What Is Strangest Is Inseparable

'Dreams of Her'

What Is Strangest Is Inseparable

The River City may have lost former Austin Film Society film programmer Salvatore Botti to the Big Apple last year, but that doesn't mean we won't be hearing from him again, and soon. Dreams of Her, Botti's dreamy feature meditation on memory, love, and loss, is a hypnotic ode not only to boy-meets-girl fantasias but also, in a roundabout way, to Austin itself. With sparkling black-and-white, 16mm cinematography from Moonlight by the Sea's Justin Hennard and a slow, spare vibe that, intentionally or not, echoes the Austin filmmaking class of '91 (and in particular the thoughtful, rambling meditations of Richard Linklater's Slacker), Dreams of Her is as Austin as they come.

"Interestingly enough, I started the film almost exactly two years ago this weekend," says Botti by phone from New York. "The project came about through a compilation of writings that I had put together over the course of many years. At the time, I had saved up some money to begin the film, and, obviously, there's nowhere but Austin I could have done this, simply because of the many resources and people who were so willing to help out.

"The script was only about 40 pages or so – a skeleton – and it worked in such a way that when we shot one thing, other things tended to come about and arise out of that. Conceptually and thematically, the film stems from the two main characters and their realization of their inability to see beyond themselves and the feeling that they may be trapped within themselves."

Dreams of Her unfolds with the languid pace of a summer daydream, and while Botti's love of foreign cinema – Italian neo-realism and the French New Wave, in particular – is in evidence throughout, the film (shot entirely in Austin), despite Botti's claim that he wanted to make it "as banal as possible," is still wholly an Austin creation, an ode to late night, Merlot-fueled conversations, and the impact of amour fou on artists, writers, and their memories thereof.

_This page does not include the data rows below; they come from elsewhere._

Calculated properties

With r2SCAN meta-GGA, we obtain for orthorhombic Au2Al [Pnma, no. 62] a DOS near E_F (about ±0.4 eV) of 0.196 states/eV per atom.
Calculations on Mn2CoSn [F-43m] with HSE06 hybrid DFT yield a DOS near E_F (about ±0.4 eV) of 0.127 states/eV per atom, a spin polarization P close to the Fermi level of 81.83 % and a maximum spin magnetic moment on a single atom of 3.917 μ_B.
Calculations on cubic trivanadium silicide with DFT-LDA yield a DOS near E_F (about ±0.4 eV) of 1.266 states/eV per atom.
Calculations on orthorhombic La4GePTe2 [Cmmm, no. 65] with optB88-vdW yield a DOS near E_F (about ±0.4 eV) of 0.349 states/eV per atom.
Calculations on orthorhombic Y2Fe2In [Cmmm, no. 65] with HSE06 hybrid DFT yield a DOS near E_F (about ±0.4 eV) of 0.500 states/eV per atom.
Calculations on orthorhombic ordered NbSe0.5S0.5 [Pmm2, no. 25] (superlattice with a 3 + 3 repeat) with DFT (PBEsol) yield a DOS near E_F (about ±0.4 eV) of 0.624 states/eV per atom.
Calculations on NbSeS [R3m] (1 + 1 superlattice) with DFT-LDA yield a DOS near E_F (about ±0.4 eV) of 0.555 states/eV per atom.
With r2SCAN meta-GGA, we obtain for hexagonal ZrPd2Ga [P6_3/mmc, no. 194] a DOS near E_F (about ±0.4 eV) of 0.517 states/eV per atom.
With r2SCAN meta-GGA, we obtain for cubic HfPdNiGa [F-43m, no. 216] a DOS near E_F (about ±0.4 eV) of 0.563 states/eV per atom.
Calculations on bct elemental tin [I4/mmm, no. 139] with r2SCAN meta-GGA yield a DOS near E_F (about ±0.4 eV) of 0.523 states/eV per atom, a polycrystalline shear modulus in the Voigt-Reuss-Hill approximation of 10.88 GPa, a Young's modulus E in the Hill approximation of 30.47 GPa, a C11 of 58.32 GPa, a C12 of 42.41 GPa and a C13 of 48.69 GPa. Experiment gives Sn (body-centred tetragonal, I41/amd) a Young's modulus of 55 GPa. Experiment gives Sn (β (tetragonal), I41/amd) a shear modulus of 20.6 GPa.
Calculations on tetragonal Pt4CoNi [P4/nmm, no. 129] (superlattice with a 2 + 2 repeat) with DFT-LDA yield a DOS near E_F (about ±0.4 eV) of 1.298 states/eV per atom, a spin polarization P close to the Fermi level of -26.41 %, a polycrystalline shear modulus in the Voigt-Reuss-Hill approximation of 104.1 GPa, a Young's modulus E in the Hill approximation of 277.6 GPa, a maximum spin magnetic moment on a single atom of 1.907 μ_B and an orbital moment of the most magnetic element of 0.039 μ_B.
Calculations on orthorhombic ordered Mo0.5W0.5Cr2 [Pmma, no. 51] (superlattice with a 2 + 2 repeat) with r2SCAN meta-GGA yield a DOS near E_F (about ±0.4 eV) of 1.220 states/eV per atom.
With OFR2, we obtain for LuScNAs [P2/m] (1 + 1 superlattice) a DOS near E_F (about ±0.4 eV) of 0.205 states/eV per atom.
Calculations on TaNbWAl [P4/mmm] (4 + 4 superlattice) with DFT (PBEsol) (remark: doubtful: the k-mesh, or the interpolation on it, may be too coarse) yield a DOS near E_F (about ±0.4 eV) of 0.682 states/eV per atom.
With DFT (PBEsol), we obtain for Cu3FeSe2S2 [P-42m] (2 + 2 superlattice) a DOS near E_F (about ±0.4 eV) of 0.479 states/eV per atom, a spin polarization P close to the Fermi level of 59.64 %, a maximum spin magnetic moment on a single atom of 2.637 μ_B, a magnetocrystalline anisotropy K per atom (K > 0 for an easy axis) of -0.014 meV/atom, an E_MCA/V (easy axis positive) of -0.114 MJ/m³ and an orbital moment of the most magnetic element of 0.042 μ_B.
Calculations on Pt2Mo-type MoNi2 with optB86b-vdW yield a DOS near E_F (about ±0.4 eV) of 0.721 states/eV per atom.
Calculations on Mn2Al4GaGe [P-3m1] (2 + 2 superlattice) with DFT (PBEsol) yield a DOS near E_F (about ±0.4 eV) of 0.686 states/eV per atom, a spin polarization P close to the Fermi level of -27.79 % and a maximum spin magnetic moment on a single atom of 0.957 μ_B.
With DFT (PBEsol), we obtain for tetragonal Hf2Zr2MnFe3 [P4/mmm, no. 123] (superlattice with a 4 + 4 repeat) (remark: doubtful: the average over energy may be far from the value at the Fermi level itself, and can even change the other way) a DOS near E_F (about ±0.4 eV) of 0.730 states/eV per atom.
With r2SCAN meta-GGA, we obtain for monoclinic Sc4Mn4Si3Ge [Pm, no. 6] a DOS near E_F (about ±0.4 eV) of 0.700 states/eV per atom, a spin polarization P close to the Fermi level of -25.75 % and a maximum spin magnetic moment on a single atom of 3.712 μ_B.
Calculations on cubic V6GaIr [Pm-3, no. 200] (superlattice with a 1 + 1 repeat) with AM05 yield a DOS near E_F (about ±0.4 eV) of 0.983 states/eV per atom.
With HSEsol, we obtain for La2NiPtGe4 [C2/m] (2 + 2 superlattice) a DOS near E_F (about ±0.4 eV) of 0.329 states/eV per atom.
Calculations on tetragonal ScCo2Al2 [I4/mmm, no. 139] with WC yield a DOS near E_F (about ±0.4 eV) of 0.661 states/eV per atom.
Calculations on U2SbAsSe2 [P-4m2] (1 + 1 superlattice) with DFT-LDA yield a DOS near E_F (about ±0.4 eV) of 1.953 states/eV per atom, a spin polarization P close to the Fermi level of 78.59 % and a maximum spin magnetic moment on a single atom of 2.078 μ_B.
Calculations on Mg2TaPt3 [P4/mmm] with DFT (PBEsol) yield a DOS near E_F (about ±0.4 eV) of 0.409 states/eV per atom.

"The way I describe it," adds Botti, "is through the notion of memory and flashbacks, and the retracing or re-rendering of two people's lives and their memories of each other. I don't really see it as a plot-oriented, conventionally narrated film. If you're about to embark on some sort of whirlwind, emotional experience, the little projector in your mind begins to play and you have – or at least I do – a flood of imagery. And that's what I was trying to capture, the private psychologies of these two people."

Dreams of Her screens as part of the Lone Star States program at the Dobie, 3/15, 7pm (the world premiere), as well as at the Alamo on 3/17, 11:30am, and 3/20, 5:30pm.